The lines from the top of the listing through the one containing "CdSnI4 (R-3m), relaxed" are to be retyped exactly, with no other lines.

== Stored data ==
......

Relaxed crystal structures

CdGe2I6 (P-31m), relaxed in HSE06+D3:
{"group": "P-31m", "cell": {"a": 7.236, "c": 6.739}, "sites": [["Cd", "1a", 0, 0, 0], ["Ge", "2c", "1/3", "2/3", 0], ["I", "6k", 0.3338, 0, 0.2577]]}

Pb2CdI6 (P-31m), relaxed in HSE06+D3:
{"group": "P-31m", "cell": {"a": 7.667, "c": 6.813}, "sites": [["Pb", "2c", "1/3", "2/3", 0], ["Cd", "1a", 0, 0, 0], ["I", "6k", 0.3133, 0, 0.2644]]}

CdSnI4 (R-3m), relaxed in HSE06+D3:
{"group": "R-3m", "cell": {"a": 4.294, "c": 81.77}, "sites": [["Cd", "6c", 0, 0, 0.0831], ["Sn", "3a", 0, 0, 0], ["Sn", "3b", 0, 0, 0.5], ["I", "6c", 0, 0, 0.1902], ["I", "6c", 0, 0, 0.2706], ["I", "6c", 0, 0, 0.3568], ["I", "6c", 0, 0, 0.4369]]}

CdSnI4 (P2/m), relaxed in HSE06+D3:
{"group": "P2/m", "cell": {"a": 7.538, "b": 4.292, "c": 6.763, "beta": 90.28}, "sites": [["Cd", "1a", 0, 0, 0], ["Sn", "1e", 0.5, 0.5, 0], ["I", "2m", 0.3188, 0, 0.2707], ["I", "2n", 0.848, 0.5, 0.2548]]}

Dy2GeI2 (R-3m), relaxed in HSE06+D3:
{"group": "R-3m", "cell": {"a": 4.151, "c": 30.7}, "sites": [["Dy", "6c", 0, 0, 0.3835], ["Ge", "3a", 0, 0, 0], ["I", "6c", 0, 0, 0.2188]]}

PbGe2I6 (R-3m), relaxed in HSE06+D3:
{"group": "R-3m", "cell": {"a": 4.262, "c": 61.356}, "sites": [["Pb", "3a", 0, 0, 0], ["Ge", "6c", 0, 0, 0.4462], ["I", "6c", 0, 0, 0.0851], ["I", "6c", 0, 0, 0.1928], ["I", "6c", 0, 0, 0.3006]]}

PbGe2I6 (P-31m), relaxed in HSE06+D3:
{"group": "P-31m", "cell": {"a": 7.433, "c": 6.805}, "sites": [["Pb", "1a", 0, 0, 0], ["Ge", "2c", "1/3", "2/3", 0], ["I", "6k", 0.3542, 0, 0.2612]]}

GeIBr (P3m1), relaxed in HSE06+D3:
{"group": "P3m1", "cell": {"a": 4.087, "c": 6.443}, "sites": [["Ge", "1a", 0, 0, 0], ["I", "1b", "1/3", "2/3", 0.276], ["Br", "1c", "2/3", "1/3", 0.7609]]}

GeIBr (P-3m1), relaxed in HSE06+D3:
{"group": "P-3m1", "cell": {"a": 4.088, "c": 13.011}, "sites": [["Ge", "2c", 0, 0, 0.2664], ["I", "2d", "1/3", "2/3", 0.1286], ["Br", "2d", "1/3", "2/3", 0.617]]}

Relaxed surfaces of YS (Fm-3m)

Miller indices refer to the conventional cell with roughly a = 5.5 Å. A slab's termination, or an adsorbate's site, needn't be the most stable one. Unless it was free, the lattice is the bulk crystal's, which may come from another functional.

A (100) slab (5 S and 5 Y atoms), relaxed in r2SCAN+rVV10:
10
Lattice="3.895 0 0 0 3.895 0 0 0 26.3167" pbc="T T F"
S 1.947 1.947 7.44
Y 0 0 7.821
Y 1.947 1.947 10.299
S 0 0 10.459
Y 0 0 13.158
S 1.947 1.947 13.158
S 0 0 15.858
Y 1.947 1.947 16.017
Y 0 0 18.496
S 1.947 1.947 18.877

Relaxed structures: MgSiAs2

In MgSiAs2, every Si atom was replaced by Sn or Hf. Each began in the structure of MgSiAs2, and the atoms and the lattice relaxed within its symmetry.

MgSnAs2 (I-42d), relaxed in PBE (VASP):
{"group": "I-42d", "cell": {"a": 6.152, "c": 12.084}, "sites": [["As", "8d", 0.2484, 0.75, 0.125], ["Mg", "4a", 0, 0, 0], ["Sn", "4b", 0, 0, 0.5]]}

Relaxed structures from a DFT study of the gas-phase reaction CoCp(CO)2 + SiCl(OSiH3)3 → CoCl(CO)2 + Si(OSiH3)3(cyclo[CHCHCHCHCH]); second reactant: a molecular model of a chloride, surface modeled: silica

They can include metastable forms and fragments. Learned potentials proposed many of the starting structures.

A free molecule (5 C, 14 H, 3 O and 4 Si atoms, singlet), relaxed in ωB97X-D3(BJ):
26
pbc="F F F"
Si 0.025 -1 -2.138
H 1.463 -1.289 -2.346
H -0.322 0.304 -2.76
H -0.789 -2.07 -2.767
O -0.328 -0.979 -0.535
Si -0.598 0.069 0.679
O -1.877 1.012 0.332
Si -2.901 1.322 -0.91
H -4.209 1.739 -0.351
H -3.078 0.105 -1.745
H -2.35 2.414 -1.753
O -0.925 -0.797 2.014
Si -0.84 -2.397 2.386
H -1.793 -3.176 1.556
H -1.19 -2.543 3.819
H 0.538 -2.903 2.157
C 0.886 1.168 0.982
H 0.619 1.833 1.818
C 2.055 0.265 1.197
H 2.186 -0.368 2.076
C 2.859 0.318 0.105
H 3.764 -0.272 -0.057
C 2.316 1.291 -0.841
H 2.759 1.534 -1.809
C 1.183 1.832 -0.323
H 0.547 2.588 -0.786

The products' complex (7 C, 1 Cl, 1 Co, 14 H, 5 O and 4 Si atoms, singlet), relaxed in ωB97X-D3(BJ):
32
pbc="F F F"
Co 1.684 1.642 -0.277
C 0.249 1.601 1.182
H 0.403 1.185 2.179
C -0.791 1.088 0.196
H -1.782 1.515 0.452
C -0.219 1.832 -1.004
H -0.502 1.629 -2.038
C 0.305 3.08 -0.564
H 0.519 3.958 -1.174
C 0.603 2.933 0.826
H 1.085 3.679 1.459
C 3.162 1.661 0.81
O 4.031 1.606 1.534
C 2.593 1.948 -1.841
O 3.089 2.08 -2.851
Si -3.695 -2.012 1.09
H -5.113 -1.721 0.758
H -3.546 -2.062 2.568
H -3.318 -3.332 0.522
O -2.77 -0.814 0.458
Si -1.172 -0.749 0.086
Cl 1.878 -0.6 -0.566
O -1.056 -1.337 -1.414
Si -0.144 -1.768 -2.706
H 0.855 -2.807 -2.371
H 0.5 -0.583 -3.327
H -1.096 -2.334 -3.7
O -0.46 -1.647 1.232
Si 0.892 -2.263 1.925
H 1.765 -1.184 2.453
H 1.636 -3.161 1.016
H 0.413 -3.062 3.086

......

== Solution ==
Relaxed crystal structures

CdGe2I6 (P-31m), relaxed in HSE06+D3:
{"group": "P-31m", "cell": {"a": 7.236, "c": 6.739}, "sites": [["Cd", "1a", 0, 0, 0], ["Ge", "2c", "1/3", "2/3", 0], ["I", "6k", 0.3338, 0, 0.2577]]}

Pb2CdI6 (P-31m), relaxed in HSE06+D3:
{"group": "P-31m", "cell": {"a": 7.667, "c": 6.813}, "sites": [["Pb", "2c", "1/3", "2/3", 0], ["Cd", "1a", 0, 0, 0], ["I", "6k", 0.3133, 0, 0.2644]]}

CdSnI4 (R-3m), relaxed in HSE06+D3:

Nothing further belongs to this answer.